→ **Exercise objective**
Give the count of lines in the data that include the string "first", with no added remarks.

→ **Stored data**

Relaxed structures: Pd16Al15Ga

A second Ga atom was put on Al sites at different distances from the first, in Ga-doped PdAl. All runs used one cell of 32 atoms, in which the atoms and the lattice relaxed.

Pd16Al15Ga (Fm-3m), relaxed in r2SCAN:
{"group": "Fm-3m", "cell": {"a": 12.211}, "sites": [["Al", "4a", 0, 0, 0], ["Al", "8c", 0.25, 0.25, 0.25], ["Al", "24d", 0, 0.25, 0.25], ["Al", "24e", 0, 0, 0.2495], ["Ga", "4b", 0, 0, 0.5], ["Pd", "32f", 0.1249, 0.1249, 0.1249], ["Pd", "32f", 0.1256, 0.1256, 0.3744]]}

Pd16Al15Ga (Fm-3m), relaxed in PBEsol:
{"group": "Fm-3m", "cell": {"a": 12.174}, "sites": [["Al", "4a", 0, 0, 0], ["Al", "8c", 0.25, 0.25, 0.25], ["Al", "24d", 0, 0.25, 0.25], ["Al", "24e", 0, 0, 0.2496], ["Ga", "4b", 0, 0, 0.5], ["Pd", "32f", 0.1249, 0.1249, 0.1249], ["Pd", "32f", 0.1255, 0.1255, 0.3745]]}

Pd16Al15Ga (Fm-3m), relaxed in r2SCAN+D3(BJ):
{"group": "Fm-3m", "cell": {"a": 12.143}, "sites": [["Al", "4a", 0, 0, 0], ["Al", "8c", 0.25, 0.25, 0.25], ["Al", "24d", 0, 0.25, 0.25], ["Al", "24e", 0, 0, 0.2496], ["Ga", "4b", 0, 0, 0.5], ["Pd", "32f", 0.1249, 0.1249, 0.1249], ["Pd", "32f", 0.1256, 0.1256, 0.3744]]}

Pd8Al7Ga (I4/mmm), close pair, relaxed in r2SCAN:
{"group": "I4/mmm", "cell": {"a": 8.634, "c": 12.226}, "sites": [["Al", "4e", 0, 0, 0.3755], ["Al", "8g", 0, 0.5, 0.1249], ["Al", "16m", 0.2496, 0.2496, 0.375], ["Ga", "4e", 0, 0, 0.1261], ["Pd", "8i", 0, 0.252, 0], ["Pd", "8j", 0, 0.2495, 0.5], ["Pd", "16n", 0, 0.2511, 0.2509]]}

Pd8Al7Ga (I4/mmm), close pair, relaxed in PBEsol:
{"group": "I4/mmm", "cell": {"a": 8.607, "c": 12.189}, "sites": [["Al", "4e", 0, 0, 0.3755], ["Al", "8g", 0, 0.5, 0.1248], ["Al", "16m", 0.2497, 0.2497, 0.375], ["Ga", "4e", 0, 0, 0.126], ["Pd", "8i", 0, 0.2516, 0], ["Pd", "8j", 0, 0.2496, 0.5], ["Pd", "16n", 0, 0.251, 0.2509]]}

Pd8Al7Ga (I4/mmm), close pair, relaxed in r2SCAN+D3(BJ):
{"group": "I4/mmm", "cell": {"a": 8.587, "c": 12.155}, "sites": [["Al", "4e", 0, 0, 0.3755], ["Al", "8g", 0, 0.5, 0.1249], ["Al", "16m", 0.2496, 0.2496, 0.375], ["Ga", "4e", 0, 0, 0.126], ["Pd", "8i", 0, 0.2519, 0], ["Pd", "8j", 0, 0.2495, 0.5], ["Pd", "16n", 0, 0.251, 0.2509]]}

Pd8Al7Ga (Cmmm), middle pair, relaxed in r2SCAN:
{"group": "Cmmm", "cell": {"a": 8.636, "b": 12.226, "c": 4.316}, "sites": [["Al", "2b", 0, 0.5, 0], ["Al", "4f", 0.25, 0.25, 0.5], ["Al", "4h", 0.2491, 0.5, 0.5], ["Al", "4i", 0, 0.2505, 0], ["Ga", "2a", 0, 0, 0], ["Pd", "4j", 0, 0.1263, 0.5], ["Pd", "4j", 0, 0.3753, 0.5], ["Pd", "8p", 0.2485, 0.3746, 0]]}

Pd8Al7Ga (Cmmm), middle pair, relaxed in PBEsol:
{"group": "Cmmm", "cell": {"a": 8.608, "b": 12.189, "c": 4.303}, "sites": [["Al", "2b", 0, 0.5, 0], ["Al", "4f", 0.25, 0.25, 0.5], ["Al", "4h", 0.2493, 0.5, 0.5], ["Al", "4i", 0, 0.2504, 0], ["Ga", "2a", 0, 0, 0], ["Pd", "4j", 0, 0.1262, 0.5], ["Pd", "4j", 0, 0.3753, 0.5], ["Pd", "8p", 0.2486, 0.3746, 0]]}

Pd8Al7Ga (Cmmm), middle pair, relaxed in r2SCAN+D3(BJ):
{"group": "Cmmm", "cell": {"a": 8.588, "b": 12.155, "c": 4.293}, "sites": [["Al", "2b", 0, 0.5, 0], ["Al", "4f", 0.25, 0.25, 0.5], ["Al", "4h", 0.2492, 0.5, 0.5], ["Al", "4i", 0, 0.2504, 0], ["Ga", "2a", 0, 0, 0], ["Pd", "4j", 0, 0.1263, 0.5], ["Pd", "4j", 0, 0.3753, 0.5], ["Pd", "8p", 0.2485, 0.3746, 0]]}

Pd8Al7Ga (Fd-3m), far pair, relaxed in r2SCAN:
{"group": "Fd-3m", "origin": 2, "cell": {"a": 12.215}, "sites": [["Al", "8a", 0.125, 0.125, 0.125], ["Al", "48f", 0.1245, 0.375, 0.375], ["Ga", "8b", 0.125, 0.125, 0.625], ["Pd", "16c", 0, 0, 0], ["Pd", "16d", 0, 0, 0.5], ["Pd", "32e", 0.0007, 0.0007, 0.2493]]}

Pd8Al7Ga (Fd-3m), far pair, relaxed in PBEsol:
{"group": "Fd-3m", "origin": 2, "cell": {"a": 12.179}, "sites": [["Al", "8a", 0.125, 0.125, 0.125], ["Al", "48f", 0.1246, 0.375, 0.375], ["Ga", "8b", 0.125, 0.125, 0.625], ["Pd", "16c", 0, 0, 0], ["Pd", "16d", 0, 0, 0.5], ["Pd", "32e", 0.0007, 0.0007, 0.2493]]}

Pd8Al7Ga (Fd-3m), far pair, relaxed in r2SCAN+D3(BJ):
{"group": "Fd-3m", "origin": 2, "cell": {"a": 12.147}, "sites": [["Al", "8a", 0.125, 0.125, 0.125], ["Al", "48f", 0.1246, 0.375, 0.375], ["Ga", "8b", 0.125, 0.125, 0.625], ["Pd", "16c", 0, 0, 0], ["Pd", "16d", 0, 0, 0.5], ["Pd", "32e", 0.0007, 0.0007, 0.2493]]}

Relaxed surfaces of ErGaPt6 (P4/mmm)

Miller indices refer to the conventional cell with roughly a = 4.0 Å, c = 7.9 Å. A slab's termination, or an adsorbate's site, needn't be the most stable one. Unless it was free, the lattice is the bulk crystal's, which may come from another functional.

A (112) slab (5 Er, 5 Ga and 30 Pt atoms), relaxed in r2SCAN:
40
Lattice="5.675 0 0 0 9.7256 0 0 0 24.6134" pbc="T T F"
Er 0 6.47 7.522
Pt 1.451 3.929 7.598
Pt 4.224 3.929 7.598
Pt 0 1.614 7.723
Ga 2.838 1.613 7.742
Pt 2.838 6.403 7.699
Pt 1.413 9.029 7.926
Pt 4.262 9.029 7.926
Pt 0 4.726 9.899
Er 2.838 4.687 9.911
Pt 1.409 2.155 9.996
Pt 4.266 2.155 9.996
Pt 1.392 7.2 10.004
Pt 4.283 7.2 10.004
Ga 0 9.567 10.074
Pt 2.838 9.508 10.224
Er 0 3.103 12.307
Pt 2.838 3.103 12.307
Pt 1.404 5.584 12.253
Pt 4.271 5.584 12.253
Pt 0 7.965 12.307
Ga 2.838 7.965 12.307
Pt 1.404 0.622 12.36
Pt 4.271 0.622 12.36
Pt 2.838 6.423 14.39
Ga 0 6.363 14.539
Pt 1.409 4.05 14.617
Pt 4.266 4.05 14.617
Pt 1.392 8.731 14.61
Pt 4.283 8.731 14.61
Pt 0 1.479 14.715
Er 2.838 1.519 14.703
Pt 1.413 6.901 16.687
Pt 4.262 6.901 16.687
Pt 0 4.591 16.89
Ga 2.838 4.592 16.872
Pt 2.838 9.528 16.915
Pt 1.451 2.276 17.015
Pt 4.224 2.276 17.015
Er 0 9.46 17.091

A (113) slab (12 Er, 12 Ga and 72 Pt atoms), relaxed in r2SCAN:
96
Lattice="5.675 0 0 0 23.2245 0 0 0 26.8597" pbc="T T F"
Pt 2.838 2.76 7.848
Ga 0 2.881 7.869
Pt 1.394 5.117 8.087
Pt 4.281 5.117 8.087
Pt 1.439 16.833 8.154
Pt 4.236 16.833 8.154
Er 2.838 7.58 8.456
Er 0 19.216 8.488
Pt 0 7.481 8.648
Pt 2.838 19.171 8.687
Ga 2.838 0.495 8.931
Pt 0 0.703 9.314
Pt 1.422 9.956 9.32
Pt 4.253 9.956 9.32
Pt 1.395 21.611 9.319
Pt 4.28 21.611 9.319
Ga 0 12.226 9.636
Pt 2.838 12.226 9.614
Pt 1.382 14.502 9.872
Pt 4.293 14.502 9.872
Pt 1.435 2.899 10.095
Pt 4.24 2.899 10.095
Er 0 5.371 10.501
Pt 2.838 5.405 10.502
Pt 0 17.004 10.479
Er 2.838 16.961 10.504
Pt 1.444 7.809 11.062
Pt 4.231 7.809 11.062
Pt 1.393 19.437 11.105
Pt 4.282 19.437 11.105
Ga 2.838 10.128 11.538
Ga 0 21.796 11.533
Pt 2.838 21.673 11.64
Pt 0 10.058 11.675
Pt 1.423 0.791 11.871
Pt 4.252 0.791 11.871
Pt 1.426 12.423 11.954
Pt 4.249 12.423 11.954
Er 0 14.859 12.355
Pt 2.838 14.854 12.45
Pt 0 3.315 12.471
Er 2.838 3.279 12.536
Pt 1.399 17.298 12.934
Pt 4.276 17.298 12.934
Pt 1.447 5.75 12.973
Pt 4.228 5.75 12.973
Ga 0 8.053 13.412
Pt 2.838 8.111 13.407
Ga 2.838 19.675 13.448
Pt 0 19.617 13.453
Pt 1.439 10.43 13.926
Pt 4.236 10.43 13.926
Pt 1.39 21.978 13.887
Pt 4.285 21.978 13.887
Er 0 1.224 14.323
Pt 2.838 1.188 14.389
Pt 0 12.874 14.41
Er 2.838 12.869 14.505
Pt 1.411 15.305 14.906
Pt 4.264 15.305 14.906
Pt 1.414 3.713 14.988
Pt 4.261 3.713 14.988
Pt 0 6.056 15.22
Pt 2.838 17.671 15.185
Ga 2.838 5.933 15.327
Ga 0 17.601 15.322
Pt 1.444 8.292 15.754
Pt 4.231 8.292 15.754
Pt 1.393 19.919 15.798
Pt 4.282 19.919 15.798
Pt 2.838 10.724 16.381
Er 0 10.767 16.356
Pt 0 22.323 16.358
Er 2.838 22.358 16.359
Pt 1.403 1.605 16.765
Pt 4.272 1.605 16.765
Pt 1.455 13.226 16.987
Pt 4.22 13.226 16.987
Pt 0 15.503 17.246
Ga 2.838 15.502 17.223
Pt 2.838 3.801 17.546
Pt 1.442 6.117 17.54
Pt 4.233 6.117 17.54
Pt 1.415 17.772 17.54
Pt 4.26 17.772 17.54
Ga 0 4.009 17.928
Pt 0 8.558 18.172
Pt 2.838 20.247 18.211
Er 2.838 8.512 18.372
Er 0 20.148 18.404
Pt 1.398 10.896 18.706
Pt 4.277 10.896 18.706
Pt 1.443 22.611 18.773
Pt 4.232 22.611 18.773
Ga 2.838 1.623 18.99
Pt 0 1.744 19.011

A (111) slab (8 Er, 8 Ga and 48 Pt atoms), relaxed in r2SCAN:
64
Lattice="5.675 0 0 0 16.7848 0 0 0 25.9617" pbc="T T F"
Er 0 16.608 7.616
Pt 2.838 16.562 7.846
Pt 1.426 5.673 8.374
Pt 4.249 5.673 8.374
Pt 1.454 14.29 8.4
Pt 4.221 14.29 8.4
Ga 0 3.586 8.982
Ga 2.838 12.125 9.038
Pt 0 12.146 9.084
Pt 2.838 3.489 9.162
Pt 1.368 1.359 9.552
Pt 4.307 1.359 9.552
Pt 1.435 10.003 9.731
Pt 4.241 10.003 9.731
Er 0 7.488 10.005
Pt 2.838 7.516 10.057
Pt 0 15.794 10.337
Er 2.838 15.769 10.443
Pt 1.409 5.04 10.939
Pt 4.266 5.04 10.939
Pt 1.413 13.351 11.119
Pt 4.262 13.351 11.119
Pt 0 2.733 11.542
Ga 2.838 2.651 11.631
Ga 0 11.131 11.637
Pt 2.838 11.115 11.892
Pt 1.417 8.812 12.194
Pt 4.258 8.812 12.194
Pt 1.395 0.533 12.443
Pt 4.28 0.533 12.443
Pt 0 6.488 12.833
Er 2.838 6.477 12.868
Er 0 14.863 13.093
Pt 2.838 14.851 13.129
Pt 1.442 4.022 13.519
Pt 4.233 4.022 13.519
Pt 1.42 12.528 13.767
Pt 4.255 12.528 13.767
Pt 0 10.224 14.07
Ga 0 1.904 14.331
Ga 2.838 10.208 14.325
Pt 2.838 1.822 14.419
Pt 1.424 7.989 14.842
Pt 4.251 7.989 14.842
Pt 1.429 16.3 15.023
Pt 4.246 16.3 15.023
Er 0 5.571 15.519
Pt 2.838 5.546 15.625
Pt 0 13.824 15.905
Er 2.838 13.851 15.956
Pt 1.403 11.337 16.231
Pt 4.272 11.337 16.231
Pt 1.469 3.195 16.41
Pt 4.206 3.195 16.41
Pt 0 1.066 16.799
Ga 0 9.215 16.924
Pt 2.838 9.193 16.877
Ga 2.838 0.969 16.98
Pt 1.384 7.049 17.562
Pt 4.291 7.049 17.562
Pt 1.412 15.666 17.588
Pt 4.263 15.666 17.588
Pt 0 4.777 18.116
Er 2.838 4.731 18.346

A (001) slab (2 Er, 2 Ga and 12 Pt atoms), relaxed in r2SCAN with the first 8 atoms held:
16
Lattice="4.0129 0 0 0 4.0129 0 0 0 29.2011" pbc="T T F"
Er 0 0 11.589
Pt 2.006 2.006 11.589
Pt 2.006 0 13.663
Pt 0 2.006 13.663
Ga 0 0 15.538
Pt 2.006 2.006 15.538
Pt 2.006 0 17.413
Pt 0 2.006 17.413
Ga 0 0 7.747
Pt 2.006 2.006 7.652
Pt 2.006 0 9.526
Pt 0 2.006 9.526
Er 0 0 19.523
Pt 2.006 2.006 19.47
Pt 2.006 0 21.479
Pt 0 2.006 21.479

→ **Written response**
2